The current implementation of the function unicodedata.normalize() returns a new reference for the input string when the data is already normalized. It is fine for instances of the built-in str type, whose values are guaranteed to be immutable. However, instances of classes inherited from str are not the case; their fields may be modified after instantiation. This may lead to cause unexpected sharing of modifiable objects with user-defined str sub-classes, along with the function’s implementation:
In the example above, both “original” and “verified” point the same object since the data of the original don’t contain characters to be normalized so that unicodedata.normalize() returns a new reference for it. On the other hand, if the passed object is subject to normalize, the return will be the exact str type, not the inheriting one. This behavior is somewhat inconsistent and confusing.
The solution would be to use the PyUnicode_FromObject() API for early returns in the normalize() function implementation instead of Py_NewRef() to make sure that the function always returns an instance of the built-in str type, aligning with the builtin methods for str (e.g., str.replace(), str.removeprefix(), etc.). One concern is that this change possibly induces a slight performance loss due to additional class checks with function call in the early-return cases but I think improving consistency and correctness is more important.
To be clear, PyUnicode_FromObject() just returns a new reference without cloning the whole string if the object is an instance of the builtin str type. So the optimization still remains for the non-inherited str; the only additional overheads are a type check and a function call (assuming Py_NewRef() is always inlined).
I don’t think such an optimization for subtypes of str is that important where bug-inducing inconsitency is involved.
Currently, the builtin str methods seem to consistently return an exact str object even in the cases where modification is not necessary. I wonder what rationale is there behind the difference, i.e, str.removeprefix() always returns a builtin str object while unicodedata.normalize() does not. Possibly, is this because one is a method and another is a function? (actually, some functions like abs() work like “methods” though). Or do you think builtin methods should apply the same optimization to subtypes of str as well? I’d like to know your thoughts.
Probably because they were written at different times by different authors with different priorities. str subclasses are already a pretty niche thing that most people don’t need, and the exact behavior of these methods matter even less most of the time.
The author of normalize decided that this optimization is worth it and/or is easy to implement, probably because for some categories of strings it is very free because the representation of the string immediately tells you if anything needs to be done (i.e. this is the case for pure ascii strings).
Not copying the string allows performing normalize in O(1) for a vast amount of strings by avoiding the O(n) copy operation.
I doubt changing the behavior of normaliuze is going to be popular unless you can provide really good arguments for it (“consistency” and abstract correctness are not going to be enough - you probably would need to show a decent amount of real world code that is actively broken with this being the central failure point).
Changing the behavior of str methods seems more possible to me IMHO, but would be a pretty large change that would probably require a PEP.
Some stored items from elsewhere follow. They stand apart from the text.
Surrogate-model predictions for materials that may not exist

the a-Sm0.8Hf0.2O1.6/InGaP2 interface was studied in ML-r²SCAN with hybrid band edges (remark: a learned potential made the glass; this method failed a lab check; 4f levels left out), where its CBO (Sm0.8Hf0.2O1.6 minus InGaP2) equals 1.68 eV.

Within ML-r²SCAN with hybrid band edges, the a-Y0.6Ta0.4O1.9/GaN interface (remark: a learned potential made the glass; this method failed a lab check) is found to have a CBO (Y0.6Ta0.4O1.9 minus GaN) of 1.58 eV.

the a-Nb0.6Y0.4O2.1/4H-SiC interface was studied in ML-r²SCAN with hybrid band edges (remark: a learned potential made the glass; this method failed a lab check), where its CBO (Nb0.6Y0.4O2.1 minus 4H-SiC) equals -0.28 eV.

Within ML-r²SCAN with hybrid band edges, amorphous Al0.8Ti0.2O1.16N0.29 on GaN (remark: a learned potential made the glass; this method failed a lab check) is found to have a CBO (Al0.8Ti0.2O1.16N0.29 minus GaN) of 1.50 eV.

amorphous Ti0.6Si0.4O1.22N0.52 on 4H-SiC was studied in ML-r²SCAN with hybrid band edges (remark: a learned potential made the glass; this method failed a lab check), where its CBO (Ti0.6Si0.4O1.22N0.52 minus 4H-SiC) equals -0.04 eV.

the a-C2Sr2O5/4H-SiC interface was studied in ML-r²SCAN with hybrid band edges (remark: a learned potential made the glass; this method failed a lab check), where its CBO (C2Sr2O5 minus 4H-SiC) equals 0.71 eV.

Within ML-r²SCAN with hybrid band edges, amorphous Y2O3 on Si3Ge (remark: a learned potential made the glass; this method failed a lab check) is found to have a CBO (Y2O3 minus Si3Ge) of 1.77 eV.

the a-Ca0.8Ba0.2O/Ge interface was studied in ML-r²SCAN with hybrid band edges (remark: a learned potential made the glass; this method failed a lab check), where its CBO (Ca0.8Ba0.2O1 minus Ge) equals 1.95 eV.

the a-Dy0.6Al0.4O1.5/SiGe interface was studied in ML-r²SCAN with hybrid band edges (remark: a learned potential made the glass; this method failed a lab check; 4f levels left out), where its CBO (Dy0.6Al0.4O1.5 minus SiGe) equals 2.21 eV.

Within ML-r²SCAN with hybrid band edges, the a-Al0.9La0.1O1.5/GaN interface (remark: a learned potential made the glass; this method failed a lab check) is found to have a CBO (Al0.9La0.1O1.5 minus GaN) of 2.57 eV.

the a-Lu0.9Ho0.1O1.29N0.14/4H-SiC interface was studied in ML-r²SCAN with hybrid band edges (remark: a learned potential made the glass; this method failed a lab check; 4f levels left out), where its CBO (Lu0.9Ho0.1O1.29N0.14 minus 4H-SiC) equals -0.08 eV.

Within ML-r²SCAN with hybrid band edges, the a-Hf0.6Mg0.4O1.6/Ge interface (remark: a learned potential made the glass; this method failed a lab check) is found to have a CBO (Hf0.6Mg0.4O1.6 minus Ge) of 2.86 eV.

Within ML-r²SCAN with hybrid band edges, the a-P0.7N0.3O2.2/GaN interface (remark: a learned potential made the glass; this method failed a lab check) is found to have a CBO (P0.7N0.3O2.2 minus GaN) of 4.10 eV.

amorphous Y0.9Ga0.1O1.5 on monolayer WS2 was studied in ML-r²SCAN with hybrid band edges (remark: a learned potential made the glass; this method failed a lab check), where its CBO (Y0.9Ga0.1O1.5 minus WS2) equals 2.96 eV.

the a-YO0.91N0.39/GaN interface was studied in ML-r²SCAN with hybrid band edges (remark: a learned potential made the glass; this method failed a lab check), where its CBO (Y1O0.91N0.39 minus GaN) equals 0.75 eV.

Within ML-r²SCAN with hybrid band edges, the a-Si0.6Al0.4O0.72N0.72/SiGe interface (remark: a learned potential made the glass; this method failed a lab check) is found to have a CBO (Si0.6Al0.4O0.72N0.72 minus SiGe) of 2.33 eV.

the a-Hf2Ta2O9/4H-SiC interface was studied in ML-r²SCAN with hybrid band edges (remark: a learned potential made the glass; this method failed a lab check), where its CBO (Hf2Ta2O9 minus 4H-SiC) equals 0.53 eV.

the a-Nb0.9Ti0.1O2.45/SiGe3 interface was studied in ML-r²SCAN with hybrid band edges (remark: a learned potential made the glass; this method failed a lab check), where its CBO (Nb0.9Ti0.1O2.45 minus SiGe3) equals 0.65 eV.

amorphous Ho2Zr2O7 on GaN was studied in ML-r²SCAN with hybrid band edges (remark: a learned potential made the glass; this method failed a lab check; 4f levels left out), where its CBO (Ho2Zr2O7 minus GaN) equals 1.47 eV.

So the end result is: call str if you are working with mutable str subclasses and you need to make sure a value is actually immutable now.
I feel that it’s likely to be difficult than expected to reach a consensus on the desired behavor of functions involving str-subtypes. Perhaps, the problem is not limited to unicodedata.normalize().
As you noted, subtyping of the builtin str is relatively a niche thing, even though it’s definitely a part of Python and some features in the standard library (e.g. StrEnum) rely on it. Not many people would care about the actual behavior of str subtypes. I personally don’t want to use them especially since I know their inconsistency on some edge cases. The workaround you suggested, that is, to make sure that the object is converted to a genuine str object before or after the function call, makes sense.
Still, I think further discussion towards a unified principle on return types for functions involving str-subtypes (or subtypes of other builtin immutables) is needed even though it is minor.
Please open an issue. This is a bug. The type of the result should not depend on the value. Optimization (and this is metely an optimizatio) should not change the type of the result.
Agreed, but changing this now, 20 years after the function was added to Python is going to be difficult. I’d still suggest to open a ticket. Perhaps we can make this change by going through a deprecation period.
In general, object constructors and methods should only return self for strict instances of the types in question. The situation is a bit different for functions which work on objects. Functions may choose to apply the optimization or not, regardless, of whether they are dealing with strict instances of a type or subclasses.
In your case and for now, it may be better to use the str() wrapper, @Rosuav mentioned.